Document passage:
Importing libraries and data

We’ll start by copying and slightly modifying our code from part 2, changing from networkx to graph-tool. The Counter class is no longer required.

import numpy as np
import graph_tool as gt
import import_from_tenaris_catalogue  # our code from part 1

def make_graph(catalogue):
    # Now we want to initiate our graph - we'll make the edges directional, i.e.
    # they will go from large to small
    graph = gt.Graph(directed=True)
    
    return graph

Make some vertices

It’s time to add our nodes (called a vertex or vertices in graph-tool, so we’ll align with this from now on) and we come to one of the main differences between graph-tool and networkx - vertex and edge attributes need to be configured and typed beforehand with graph-tool and the data is handled as indexed arrays rather than Python dictionaries that are attributed to individual nodes and edges.

Since this is not meant as a lesson on how to use graph-tool, I’m not going to explain what’s happening here, but I’ve commented in the code.

def add_vertices(
    graph, manufacturer, type, type_name, tags, data
):
    """

Task goal: In the graph-tool tutorial passage, what must be configured and typed beforehand in graph-tool, unlike in networkx?

Material shown:
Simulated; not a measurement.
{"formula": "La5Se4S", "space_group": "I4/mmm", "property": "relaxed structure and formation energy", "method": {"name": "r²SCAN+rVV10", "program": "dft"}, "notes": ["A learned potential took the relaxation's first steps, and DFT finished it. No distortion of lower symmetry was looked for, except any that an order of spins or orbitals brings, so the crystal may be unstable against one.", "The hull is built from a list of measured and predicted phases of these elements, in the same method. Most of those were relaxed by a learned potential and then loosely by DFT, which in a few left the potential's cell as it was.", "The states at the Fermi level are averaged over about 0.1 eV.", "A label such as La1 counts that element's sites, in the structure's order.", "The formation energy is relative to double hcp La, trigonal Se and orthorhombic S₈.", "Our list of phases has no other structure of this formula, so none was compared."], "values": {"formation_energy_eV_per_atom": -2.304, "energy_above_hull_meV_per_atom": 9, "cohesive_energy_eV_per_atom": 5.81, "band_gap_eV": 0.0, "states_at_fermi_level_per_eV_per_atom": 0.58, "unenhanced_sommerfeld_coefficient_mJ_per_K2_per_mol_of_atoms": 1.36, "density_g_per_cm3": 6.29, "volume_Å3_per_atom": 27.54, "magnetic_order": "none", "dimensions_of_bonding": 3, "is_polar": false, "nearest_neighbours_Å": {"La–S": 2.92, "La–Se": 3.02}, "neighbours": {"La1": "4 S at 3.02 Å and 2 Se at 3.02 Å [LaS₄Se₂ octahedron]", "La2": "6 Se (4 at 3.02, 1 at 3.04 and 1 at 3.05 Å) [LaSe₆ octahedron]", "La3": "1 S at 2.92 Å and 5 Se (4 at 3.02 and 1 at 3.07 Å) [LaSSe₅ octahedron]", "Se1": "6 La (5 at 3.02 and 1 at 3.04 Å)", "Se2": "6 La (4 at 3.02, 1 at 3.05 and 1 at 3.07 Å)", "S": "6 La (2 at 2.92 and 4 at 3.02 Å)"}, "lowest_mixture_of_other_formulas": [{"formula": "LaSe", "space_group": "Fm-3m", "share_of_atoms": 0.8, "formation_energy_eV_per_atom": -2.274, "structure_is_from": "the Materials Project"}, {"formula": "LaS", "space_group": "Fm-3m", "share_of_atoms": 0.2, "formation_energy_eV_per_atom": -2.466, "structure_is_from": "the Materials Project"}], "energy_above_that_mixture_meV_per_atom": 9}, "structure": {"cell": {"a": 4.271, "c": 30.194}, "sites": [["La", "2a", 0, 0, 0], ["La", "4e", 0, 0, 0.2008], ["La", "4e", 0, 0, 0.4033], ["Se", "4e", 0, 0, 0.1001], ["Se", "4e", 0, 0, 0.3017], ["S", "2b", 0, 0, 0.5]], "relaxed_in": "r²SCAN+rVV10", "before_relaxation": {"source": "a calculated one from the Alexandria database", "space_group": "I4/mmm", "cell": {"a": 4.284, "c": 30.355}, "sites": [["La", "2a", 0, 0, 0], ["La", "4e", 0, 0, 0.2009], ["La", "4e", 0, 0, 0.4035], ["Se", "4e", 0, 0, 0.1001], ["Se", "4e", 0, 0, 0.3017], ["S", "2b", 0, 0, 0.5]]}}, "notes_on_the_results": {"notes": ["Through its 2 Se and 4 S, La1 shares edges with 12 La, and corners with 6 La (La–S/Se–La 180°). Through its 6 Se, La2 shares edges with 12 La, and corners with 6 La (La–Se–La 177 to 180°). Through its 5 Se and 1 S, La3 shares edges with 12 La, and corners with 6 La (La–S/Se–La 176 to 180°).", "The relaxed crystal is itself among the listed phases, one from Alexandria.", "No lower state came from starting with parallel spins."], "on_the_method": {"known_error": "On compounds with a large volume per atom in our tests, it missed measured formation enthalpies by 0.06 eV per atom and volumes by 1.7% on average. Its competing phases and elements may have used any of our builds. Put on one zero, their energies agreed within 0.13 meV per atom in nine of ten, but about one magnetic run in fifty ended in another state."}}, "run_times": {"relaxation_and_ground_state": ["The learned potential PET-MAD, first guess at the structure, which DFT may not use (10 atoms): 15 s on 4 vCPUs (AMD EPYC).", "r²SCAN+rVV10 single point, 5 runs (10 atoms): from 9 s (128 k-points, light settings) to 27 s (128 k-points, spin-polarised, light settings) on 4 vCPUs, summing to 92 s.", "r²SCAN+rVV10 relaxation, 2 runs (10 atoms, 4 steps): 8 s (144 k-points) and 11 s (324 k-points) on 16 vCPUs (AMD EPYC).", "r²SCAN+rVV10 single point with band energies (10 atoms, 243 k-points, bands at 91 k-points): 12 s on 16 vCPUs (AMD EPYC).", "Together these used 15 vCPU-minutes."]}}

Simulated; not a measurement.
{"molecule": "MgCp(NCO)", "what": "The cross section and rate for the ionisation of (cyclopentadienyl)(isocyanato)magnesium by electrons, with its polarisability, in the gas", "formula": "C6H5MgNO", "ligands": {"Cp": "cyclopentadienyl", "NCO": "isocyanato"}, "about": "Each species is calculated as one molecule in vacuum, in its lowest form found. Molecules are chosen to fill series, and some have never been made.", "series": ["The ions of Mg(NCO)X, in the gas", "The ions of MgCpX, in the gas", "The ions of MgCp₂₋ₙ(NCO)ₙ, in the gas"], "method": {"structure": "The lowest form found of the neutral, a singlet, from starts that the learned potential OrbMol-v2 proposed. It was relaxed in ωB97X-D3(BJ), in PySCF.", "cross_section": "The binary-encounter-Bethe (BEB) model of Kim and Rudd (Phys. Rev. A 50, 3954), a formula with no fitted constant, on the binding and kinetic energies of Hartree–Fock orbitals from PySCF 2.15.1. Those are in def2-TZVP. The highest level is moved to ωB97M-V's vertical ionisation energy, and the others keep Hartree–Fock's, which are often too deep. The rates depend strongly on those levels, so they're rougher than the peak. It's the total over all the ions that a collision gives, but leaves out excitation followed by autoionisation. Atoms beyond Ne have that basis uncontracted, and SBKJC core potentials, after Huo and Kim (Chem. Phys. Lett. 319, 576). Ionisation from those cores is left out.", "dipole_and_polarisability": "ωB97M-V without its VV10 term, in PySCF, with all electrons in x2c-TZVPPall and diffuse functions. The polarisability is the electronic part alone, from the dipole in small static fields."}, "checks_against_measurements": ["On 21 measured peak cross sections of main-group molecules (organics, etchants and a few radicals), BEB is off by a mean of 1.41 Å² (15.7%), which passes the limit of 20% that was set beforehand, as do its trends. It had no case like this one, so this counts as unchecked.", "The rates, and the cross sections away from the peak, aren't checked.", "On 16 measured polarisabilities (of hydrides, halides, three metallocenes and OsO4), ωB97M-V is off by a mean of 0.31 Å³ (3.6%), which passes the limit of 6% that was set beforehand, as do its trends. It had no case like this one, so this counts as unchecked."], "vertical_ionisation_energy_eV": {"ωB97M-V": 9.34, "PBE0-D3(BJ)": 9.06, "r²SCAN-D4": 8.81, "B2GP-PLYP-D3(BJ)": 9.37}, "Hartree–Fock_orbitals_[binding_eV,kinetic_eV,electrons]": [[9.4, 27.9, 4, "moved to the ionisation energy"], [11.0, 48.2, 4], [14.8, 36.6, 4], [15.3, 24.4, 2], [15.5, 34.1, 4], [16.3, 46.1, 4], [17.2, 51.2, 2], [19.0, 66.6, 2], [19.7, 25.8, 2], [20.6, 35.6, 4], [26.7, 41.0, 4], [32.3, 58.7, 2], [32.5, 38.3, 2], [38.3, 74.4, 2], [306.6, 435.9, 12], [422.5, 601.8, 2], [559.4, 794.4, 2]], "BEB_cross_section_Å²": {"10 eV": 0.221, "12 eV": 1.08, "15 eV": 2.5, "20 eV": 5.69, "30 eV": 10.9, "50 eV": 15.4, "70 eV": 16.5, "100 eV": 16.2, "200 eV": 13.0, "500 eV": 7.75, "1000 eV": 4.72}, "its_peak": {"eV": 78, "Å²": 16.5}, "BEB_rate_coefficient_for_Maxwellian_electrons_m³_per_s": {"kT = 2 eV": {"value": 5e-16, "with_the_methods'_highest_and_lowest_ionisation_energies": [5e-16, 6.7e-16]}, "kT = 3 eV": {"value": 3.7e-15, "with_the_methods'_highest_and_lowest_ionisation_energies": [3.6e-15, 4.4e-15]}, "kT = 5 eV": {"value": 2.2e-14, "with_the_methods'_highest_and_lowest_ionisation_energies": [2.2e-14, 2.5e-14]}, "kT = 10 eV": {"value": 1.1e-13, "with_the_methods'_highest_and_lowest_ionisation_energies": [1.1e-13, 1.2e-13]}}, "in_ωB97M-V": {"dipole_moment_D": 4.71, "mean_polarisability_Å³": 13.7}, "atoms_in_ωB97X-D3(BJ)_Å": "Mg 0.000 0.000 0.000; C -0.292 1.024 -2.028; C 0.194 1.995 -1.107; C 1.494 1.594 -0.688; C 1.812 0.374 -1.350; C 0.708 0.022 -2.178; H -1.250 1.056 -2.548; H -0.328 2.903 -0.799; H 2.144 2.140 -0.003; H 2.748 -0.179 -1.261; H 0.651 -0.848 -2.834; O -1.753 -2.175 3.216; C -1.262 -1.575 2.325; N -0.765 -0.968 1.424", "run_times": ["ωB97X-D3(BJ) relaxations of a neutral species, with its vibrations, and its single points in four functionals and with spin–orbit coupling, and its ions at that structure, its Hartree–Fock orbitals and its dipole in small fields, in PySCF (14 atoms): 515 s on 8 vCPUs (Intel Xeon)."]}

...

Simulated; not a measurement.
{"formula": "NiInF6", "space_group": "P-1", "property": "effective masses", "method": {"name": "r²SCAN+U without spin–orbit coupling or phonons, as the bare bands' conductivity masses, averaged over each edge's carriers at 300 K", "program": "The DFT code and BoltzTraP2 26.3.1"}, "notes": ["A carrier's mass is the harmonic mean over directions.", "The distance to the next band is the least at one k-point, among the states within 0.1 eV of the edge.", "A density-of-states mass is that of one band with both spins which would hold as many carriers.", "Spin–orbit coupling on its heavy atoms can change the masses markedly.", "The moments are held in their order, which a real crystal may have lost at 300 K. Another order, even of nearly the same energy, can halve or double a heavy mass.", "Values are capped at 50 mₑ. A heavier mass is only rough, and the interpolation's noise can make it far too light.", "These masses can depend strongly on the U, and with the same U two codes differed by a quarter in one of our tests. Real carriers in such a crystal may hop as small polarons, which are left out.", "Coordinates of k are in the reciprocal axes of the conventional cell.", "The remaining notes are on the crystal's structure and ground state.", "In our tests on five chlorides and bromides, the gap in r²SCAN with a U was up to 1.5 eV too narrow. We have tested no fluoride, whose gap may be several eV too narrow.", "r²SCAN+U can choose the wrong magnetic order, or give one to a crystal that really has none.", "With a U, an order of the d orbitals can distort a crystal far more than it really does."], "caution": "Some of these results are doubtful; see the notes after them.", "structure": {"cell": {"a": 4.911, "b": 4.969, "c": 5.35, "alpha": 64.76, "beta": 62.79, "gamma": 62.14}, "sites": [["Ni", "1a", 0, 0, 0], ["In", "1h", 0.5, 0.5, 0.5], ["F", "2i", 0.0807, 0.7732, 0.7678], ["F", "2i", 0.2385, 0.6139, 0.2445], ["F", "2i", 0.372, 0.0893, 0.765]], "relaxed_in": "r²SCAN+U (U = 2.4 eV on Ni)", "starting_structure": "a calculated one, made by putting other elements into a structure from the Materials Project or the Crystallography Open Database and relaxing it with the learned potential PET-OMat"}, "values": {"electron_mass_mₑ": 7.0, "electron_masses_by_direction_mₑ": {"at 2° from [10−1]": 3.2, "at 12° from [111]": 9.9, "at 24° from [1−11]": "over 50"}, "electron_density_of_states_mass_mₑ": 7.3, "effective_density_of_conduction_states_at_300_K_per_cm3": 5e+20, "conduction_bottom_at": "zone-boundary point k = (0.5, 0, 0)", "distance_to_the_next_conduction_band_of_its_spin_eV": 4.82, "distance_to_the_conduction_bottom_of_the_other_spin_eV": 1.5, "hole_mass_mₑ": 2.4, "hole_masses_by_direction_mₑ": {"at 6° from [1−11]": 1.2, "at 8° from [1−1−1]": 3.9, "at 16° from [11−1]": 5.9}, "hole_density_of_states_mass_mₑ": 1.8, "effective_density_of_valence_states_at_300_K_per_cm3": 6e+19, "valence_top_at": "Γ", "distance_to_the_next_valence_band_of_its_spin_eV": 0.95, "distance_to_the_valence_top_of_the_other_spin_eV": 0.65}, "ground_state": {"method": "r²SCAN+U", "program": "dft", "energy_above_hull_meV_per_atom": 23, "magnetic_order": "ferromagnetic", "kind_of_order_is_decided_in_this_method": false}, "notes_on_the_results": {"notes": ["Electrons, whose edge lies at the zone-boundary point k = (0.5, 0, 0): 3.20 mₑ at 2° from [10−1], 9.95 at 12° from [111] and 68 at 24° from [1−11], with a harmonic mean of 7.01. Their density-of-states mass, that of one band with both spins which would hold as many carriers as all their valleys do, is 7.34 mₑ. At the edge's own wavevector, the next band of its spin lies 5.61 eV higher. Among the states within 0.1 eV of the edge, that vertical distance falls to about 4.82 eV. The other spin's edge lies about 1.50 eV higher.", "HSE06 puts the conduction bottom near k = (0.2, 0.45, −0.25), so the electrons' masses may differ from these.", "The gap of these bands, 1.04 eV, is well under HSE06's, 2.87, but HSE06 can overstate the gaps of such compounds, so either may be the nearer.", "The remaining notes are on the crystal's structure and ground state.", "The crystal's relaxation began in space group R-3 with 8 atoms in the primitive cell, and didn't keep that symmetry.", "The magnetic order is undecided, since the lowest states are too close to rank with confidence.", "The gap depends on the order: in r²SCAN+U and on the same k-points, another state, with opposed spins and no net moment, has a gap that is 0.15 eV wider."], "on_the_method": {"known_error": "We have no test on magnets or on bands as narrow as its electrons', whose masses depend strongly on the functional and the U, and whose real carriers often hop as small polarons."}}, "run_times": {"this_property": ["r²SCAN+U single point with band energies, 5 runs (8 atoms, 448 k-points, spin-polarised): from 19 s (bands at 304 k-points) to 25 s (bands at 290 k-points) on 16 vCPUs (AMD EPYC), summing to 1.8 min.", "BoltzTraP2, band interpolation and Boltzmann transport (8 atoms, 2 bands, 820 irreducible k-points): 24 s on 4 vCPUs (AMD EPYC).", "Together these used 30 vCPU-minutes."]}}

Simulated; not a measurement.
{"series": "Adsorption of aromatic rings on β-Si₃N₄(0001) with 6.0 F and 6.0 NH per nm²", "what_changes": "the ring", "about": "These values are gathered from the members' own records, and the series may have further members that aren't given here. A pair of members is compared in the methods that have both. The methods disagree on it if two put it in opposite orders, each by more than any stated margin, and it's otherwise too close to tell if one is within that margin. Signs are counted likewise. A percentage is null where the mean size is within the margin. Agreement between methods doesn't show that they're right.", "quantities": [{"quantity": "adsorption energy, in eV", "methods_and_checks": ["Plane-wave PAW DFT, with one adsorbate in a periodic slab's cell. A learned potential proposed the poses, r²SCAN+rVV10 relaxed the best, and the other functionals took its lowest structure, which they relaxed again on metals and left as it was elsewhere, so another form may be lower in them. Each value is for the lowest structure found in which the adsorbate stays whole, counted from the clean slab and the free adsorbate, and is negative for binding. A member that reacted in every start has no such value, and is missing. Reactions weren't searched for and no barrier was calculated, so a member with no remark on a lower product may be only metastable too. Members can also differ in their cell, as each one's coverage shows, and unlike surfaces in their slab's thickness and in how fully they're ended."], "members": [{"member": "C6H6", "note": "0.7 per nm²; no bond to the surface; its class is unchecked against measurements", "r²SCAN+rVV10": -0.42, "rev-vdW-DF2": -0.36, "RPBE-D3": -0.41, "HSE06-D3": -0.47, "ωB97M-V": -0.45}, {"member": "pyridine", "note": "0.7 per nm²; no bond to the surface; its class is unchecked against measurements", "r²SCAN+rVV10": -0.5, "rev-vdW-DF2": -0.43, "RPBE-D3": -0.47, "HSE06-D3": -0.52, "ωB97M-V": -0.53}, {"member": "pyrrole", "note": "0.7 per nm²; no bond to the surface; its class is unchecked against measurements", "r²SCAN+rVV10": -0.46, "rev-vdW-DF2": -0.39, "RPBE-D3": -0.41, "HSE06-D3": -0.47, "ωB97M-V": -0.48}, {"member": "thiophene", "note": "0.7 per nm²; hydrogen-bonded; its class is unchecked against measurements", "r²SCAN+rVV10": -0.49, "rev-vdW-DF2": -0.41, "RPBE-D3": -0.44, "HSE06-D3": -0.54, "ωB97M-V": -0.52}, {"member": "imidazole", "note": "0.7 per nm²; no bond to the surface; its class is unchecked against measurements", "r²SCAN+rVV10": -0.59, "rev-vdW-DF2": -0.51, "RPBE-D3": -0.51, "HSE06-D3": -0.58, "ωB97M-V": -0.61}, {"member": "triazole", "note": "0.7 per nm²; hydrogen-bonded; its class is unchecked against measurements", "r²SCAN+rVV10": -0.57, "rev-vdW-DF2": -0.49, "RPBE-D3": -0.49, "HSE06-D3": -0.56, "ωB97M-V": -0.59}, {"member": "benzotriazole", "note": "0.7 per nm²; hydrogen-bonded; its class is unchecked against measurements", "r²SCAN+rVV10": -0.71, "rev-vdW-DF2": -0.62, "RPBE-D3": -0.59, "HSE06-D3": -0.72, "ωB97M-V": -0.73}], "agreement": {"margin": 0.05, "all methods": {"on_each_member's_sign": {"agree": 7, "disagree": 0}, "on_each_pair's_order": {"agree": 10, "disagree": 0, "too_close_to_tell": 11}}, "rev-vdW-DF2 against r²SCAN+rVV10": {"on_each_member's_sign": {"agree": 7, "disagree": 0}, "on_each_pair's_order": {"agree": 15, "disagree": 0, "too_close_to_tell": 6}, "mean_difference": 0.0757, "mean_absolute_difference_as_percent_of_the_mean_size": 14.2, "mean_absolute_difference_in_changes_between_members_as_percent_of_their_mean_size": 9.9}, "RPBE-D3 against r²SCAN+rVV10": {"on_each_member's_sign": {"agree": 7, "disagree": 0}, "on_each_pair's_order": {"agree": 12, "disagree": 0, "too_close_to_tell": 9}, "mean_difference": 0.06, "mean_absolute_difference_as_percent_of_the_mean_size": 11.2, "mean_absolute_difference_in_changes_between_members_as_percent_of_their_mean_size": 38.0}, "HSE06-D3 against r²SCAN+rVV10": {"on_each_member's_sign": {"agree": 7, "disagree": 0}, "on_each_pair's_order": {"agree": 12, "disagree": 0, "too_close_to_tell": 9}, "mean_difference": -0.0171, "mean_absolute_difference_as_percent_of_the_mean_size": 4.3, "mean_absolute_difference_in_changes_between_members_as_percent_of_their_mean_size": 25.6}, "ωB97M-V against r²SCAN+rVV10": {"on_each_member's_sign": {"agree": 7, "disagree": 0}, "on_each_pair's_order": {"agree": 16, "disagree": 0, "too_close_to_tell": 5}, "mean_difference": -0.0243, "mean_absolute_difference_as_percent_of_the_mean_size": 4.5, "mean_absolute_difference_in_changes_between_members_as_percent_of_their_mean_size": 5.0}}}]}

==

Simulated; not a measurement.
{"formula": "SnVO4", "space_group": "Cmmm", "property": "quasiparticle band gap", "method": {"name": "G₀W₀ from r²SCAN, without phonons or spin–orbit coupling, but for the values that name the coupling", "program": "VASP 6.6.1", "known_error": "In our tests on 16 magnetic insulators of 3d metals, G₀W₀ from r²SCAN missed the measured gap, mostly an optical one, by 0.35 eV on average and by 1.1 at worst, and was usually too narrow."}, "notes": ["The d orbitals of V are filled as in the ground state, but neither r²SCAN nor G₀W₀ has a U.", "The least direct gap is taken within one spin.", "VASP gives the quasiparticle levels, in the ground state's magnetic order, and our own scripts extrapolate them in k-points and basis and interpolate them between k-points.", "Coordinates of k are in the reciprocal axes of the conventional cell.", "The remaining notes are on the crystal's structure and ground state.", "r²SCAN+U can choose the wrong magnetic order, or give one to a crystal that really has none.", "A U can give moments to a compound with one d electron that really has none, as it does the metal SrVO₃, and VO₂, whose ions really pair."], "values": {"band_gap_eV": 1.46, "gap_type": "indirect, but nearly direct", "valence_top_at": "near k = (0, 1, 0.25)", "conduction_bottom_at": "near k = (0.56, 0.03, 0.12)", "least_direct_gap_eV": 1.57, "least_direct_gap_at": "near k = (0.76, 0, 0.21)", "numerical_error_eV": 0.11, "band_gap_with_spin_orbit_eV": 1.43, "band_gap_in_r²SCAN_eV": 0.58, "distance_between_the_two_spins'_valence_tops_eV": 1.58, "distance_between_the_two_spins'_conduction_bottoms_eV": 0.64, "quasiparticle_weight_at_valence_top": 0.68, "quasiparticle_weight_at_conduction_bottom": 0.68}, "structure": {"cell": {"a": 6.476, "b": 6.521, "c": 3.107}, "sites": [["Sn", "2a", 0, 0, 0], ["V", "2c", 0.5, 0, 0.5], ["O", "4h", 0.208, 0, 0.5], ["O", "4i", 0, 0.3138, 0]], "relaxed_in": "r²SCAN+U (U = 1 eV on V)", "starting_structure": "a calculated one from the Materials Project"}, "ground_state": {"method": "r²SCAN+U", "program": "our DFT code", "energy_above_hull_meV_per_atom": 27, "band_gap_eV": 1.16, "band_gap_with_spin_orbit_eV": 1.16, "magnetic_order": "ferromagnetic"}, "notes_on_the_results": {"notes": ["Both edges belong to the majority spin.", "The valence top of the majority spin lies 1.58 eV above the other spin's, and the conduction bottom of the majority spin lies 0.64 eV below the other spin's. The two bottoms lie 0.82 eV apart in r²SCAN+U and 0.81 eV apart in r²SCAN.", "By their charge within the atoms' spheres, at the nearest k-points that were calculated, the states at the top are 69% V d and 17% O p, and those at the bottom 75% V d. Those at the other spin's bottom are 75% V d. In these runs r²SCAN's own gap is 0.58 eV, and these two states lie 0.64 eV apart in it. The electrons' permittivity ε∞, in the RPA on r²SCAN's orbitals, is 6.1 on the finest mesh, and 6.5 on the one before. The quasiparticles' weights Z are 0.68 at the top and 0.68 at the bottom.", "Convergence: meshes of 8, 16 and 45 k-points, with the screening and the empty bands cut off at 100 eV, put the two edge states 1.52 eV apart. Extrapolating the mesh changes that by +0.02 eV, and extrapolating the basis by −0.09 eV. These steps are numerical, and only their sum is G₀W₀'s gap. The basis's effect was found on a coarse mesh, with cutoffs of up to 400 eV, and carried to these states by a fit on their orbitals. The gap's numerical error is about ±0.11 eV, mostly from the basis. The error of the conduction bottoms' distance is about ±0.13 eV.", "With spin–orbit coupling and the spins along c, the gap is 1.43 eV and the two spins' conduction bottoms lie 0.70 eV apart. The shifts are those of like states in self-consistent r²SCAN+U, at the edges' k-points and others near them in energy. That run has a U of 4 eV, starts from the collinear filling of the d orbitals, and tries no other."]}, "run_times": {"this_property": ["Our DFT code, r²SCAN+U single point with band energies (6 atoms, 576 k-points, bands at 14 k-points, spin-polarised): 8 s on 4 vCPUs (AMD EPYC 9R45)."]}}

Completed exercise: Vertex and edge attributes.